Get Above Water: When You Are Struggling to Make Mortgage Payments
By: AARP Education & Outreach | Source: AARP.org | April 16, 2007
Many borrowers are struggling to make their mortgage payments. It may be because they were attracted to an adjustable rate mortgage (ARM) that at first had affordable monthly payments. Now that the interest rate has adjusted upward, the only direction most ARMs are headed these days, the homeowner can't make the new higher payments. They may have been manipulated into a loan they cannot afford to repay. They may have been convinced that because they had less than perfect credit the only way they could refinance was with a loan with high fees and high interest rates. Whatever the promises that the loan was right for them, too many homeowners now feel that they are drowning in debt and at risk of losing their homes.
Save Your Home
If you have that sinking feeling, there are some things that you can do to save your home. If it is not too late, refinance. See if you can refinance your mortgage with a reputable lender to get out of zero-interest or ARM loans into a fixed interest loan. The payments may be higher but you'll be glad you locked into a fixed payment.

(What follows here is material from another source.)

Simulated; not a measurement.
{"material": "amorphous Si₀.₇Mg₀.₃O₁.₇ on 4H-SiC", "family": "amorphous insulators on GaN and silicon carbide", "design": {"channel": "4H-SiC", "host": "Si", "guest": "Mg", "share": 0.3, "nitrogen": 0}, "what": "band alignment of amorphous Si₀.₇Mg₀.₃O₁.₇ on 4H-SiC(0001)", "method": "The line-up is the mean of 10 stacks in r²SCAN, and the insulator's edges are the median of 6 vibrating cells in dielectric-dependent PBE0. All were quenched with the learned potential PET-MAD. The channel's edges are HSE06's, with spin–orbit coupling. The code is our DFT code, but for the channel's lattice and spin–orbit shift and the permittivity, which are VASP's. The interfaces are abrupt, with no interlayer. A stack has a gap if r²SCAN gives it over 0.3 eV at its one k-point. The others are averaged in, and the barriers are unsound if they are the majority. The optical permittivity is from r²SCAN in VASP.", "check_against_measurements": {"summary": "Barriers for holes were compared with 18 photoemission values from three groups, mostly of simple oxides on GaN. A change of insulator within one group's values was 0.63 eV off, against 1.03 eV for predicting no change, but among the metal oxides alone it was hardly better than predicting no change. Barriers for electrons failed the same check (1.6 eV off, no better than no change), and oxynitrides, the interface's own dipole and the other properties are unchecked.", "properties": {"barrier for holes": {"bar": "missed, with an error in a change of 0.63 eV, where 0.5 was allowed and predicting no change gives 1.03", "least_change_taken_as_resolved": "0.65 eV"}}, "failed": {"barrier for electrons": "an error in a change of 1.63 eV, against a bar of 0.50 and 1.60 for predicting no change"}}, "known_limit": "Against 12 measured cases on GaN and SiC, ten of this method's conduction edges were within about 0.8 eV, as often high as low. MgO's was about 3 eV too low, and that of an oxide of Al and Ti 1.5 eV too high. So a change in the barrier for electrons between insulators was no better than predicting none.", "caveats": ["By our own rule, a cell is partly crystallised if its cations' strongest Bragg peak is over half a perfect crystal's. Glassy ones have 0.15 to 0.4 of it, and some lie between.", "The hybrid's gaps of these glasses can miss those of real films by about 2 eV either way. Silica's is 9.9 eV against a measured 8.9 (Afanas'ev and Stesmans, 2000), and MgO's barriers on GaN are 2.3 eV for holes and 0.1 for electrons, against a measured 1.2 and 2.8 (Supardan and colleagues, 2019)."], "against_photoemission": "This very pair wasn't compared. In the check's SiO₂ on 4H-SiC, the insulator's conduction edge over the channel's valence edge is 0.13 eV above one group's measured value, and the barrier for holes is 0.88 eV above one group's measured value. This design may miss by another amount.", "percent_of_stacks_with_a_gap": 100.0, "channel_gap_ev": 3.137, "values": {"electron_barrier_ev": 2.316, "hole_barrier_ev": 2.991, "insulator_gap_ev": 8.444, "density_g_cm3": 2.365, "optical_permittivity": 2.247}, "standard_errors_of_sampling": {"electron_barrier_ev": 0.249, "hole_barrier_ev": 0.237, "insulator_gap_ev": 0.08, "density_g_cm3": 0.009, "optical_permittivity": 0.009}, "partly_crystallised_but_counted_with_the_rest": {"stacks": "0 of 10", "cells_of_the_glass": "0 of 6"}, "definitions": "The barrier for holes is the channel's valence edge less the insulator's, and that for electrons is the insulator's conduction edge less the channel's. By our own rule, the glass's valence edge passes over one filled level for every 20 anions, which in oxides usually puts it 0.2 to 0.7 eV under the highest, and with nitrogen can put it further. Its conduction edge passes over up to as many empty levels that are spread over fewer than ten atoms.", "run_times": ["r²SCAN and HSE06 on the channel's crystal in our DFT code (8 atoms): 8 s on 16 vCPUs (Intel Xeon).", "melt, quench and vibrations of the glass with PET-MAD, 6 runs (119 atoms): 2,478 to 2,575 s each on 4 vCPUs (AMD EPYC).", "r²SCAN relaxation of the glass in our DFT code, 6 runs (119 atoms): 84 to 289 s each on 16 vCPUs (AMD EPYC).", "levels of the glass in our DFT code, once with HSE06 and twice with dielectric-dependent PBE0, 6 runs (119 atoms): 257 to 471 s each on 16 vCPUs (AMD EPYC, Intel Xeon).", "melt and quench of the insulator on the channel with PET-MAD, 10 runs (288 atoms): 910 to 1,775 s each on 16 vCPUs (AMD EPYC, Intel Xeon).", "r²SCAN relaxation of the stack in our DFT code, 10 runs (384 atoms): 166 to 439 s each on 16 vCPUs (AMD EPYC, Intel Xeon)."]}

New Relief in 2009 for Distressed Homeowners
Distressed homeowners may now be eligible for the “Making Home Affordable” plan. The “Making Home Affordable” plan has two key components; a refinancing program for borrowers who want to refinance but have little equity in their homes, and a mortgage modification program to help reduce mortgage payments for at risk or struggling homeowners.
The refinance program will allow qualified homeowners to replace their current loan with a new loan at a lower interest rate resulting in lower monthly mortgage payments. It is for homeowners who put money down and made their mortgage payments on time. However, through no fault of their own, the value of their homes dropped so low they are now unable to refinance under current rules.
The mortgage modification program will allow distressed homeowners to work with their lender to change the terms of their current mortgage loan. The new terms could result in a lower mortgage rate and payment. It is for borrowers that have experienced a serious hardship, such as a significant drop in income, unavoidable and unanticipated healthcare costs, or other serious hardships. The program is designed to prevent foreclosure.
Here are the details of both plans and actions you should take:
The Making Home Affordable Refinance plan
This plan will help homeowners take advantage of today’s lower mortgage rates despite a decrease in the value of their home.
It is available to homeowners who have a solid payment history on an existing mortgage owned by Fannie Mae or Freddie Mac.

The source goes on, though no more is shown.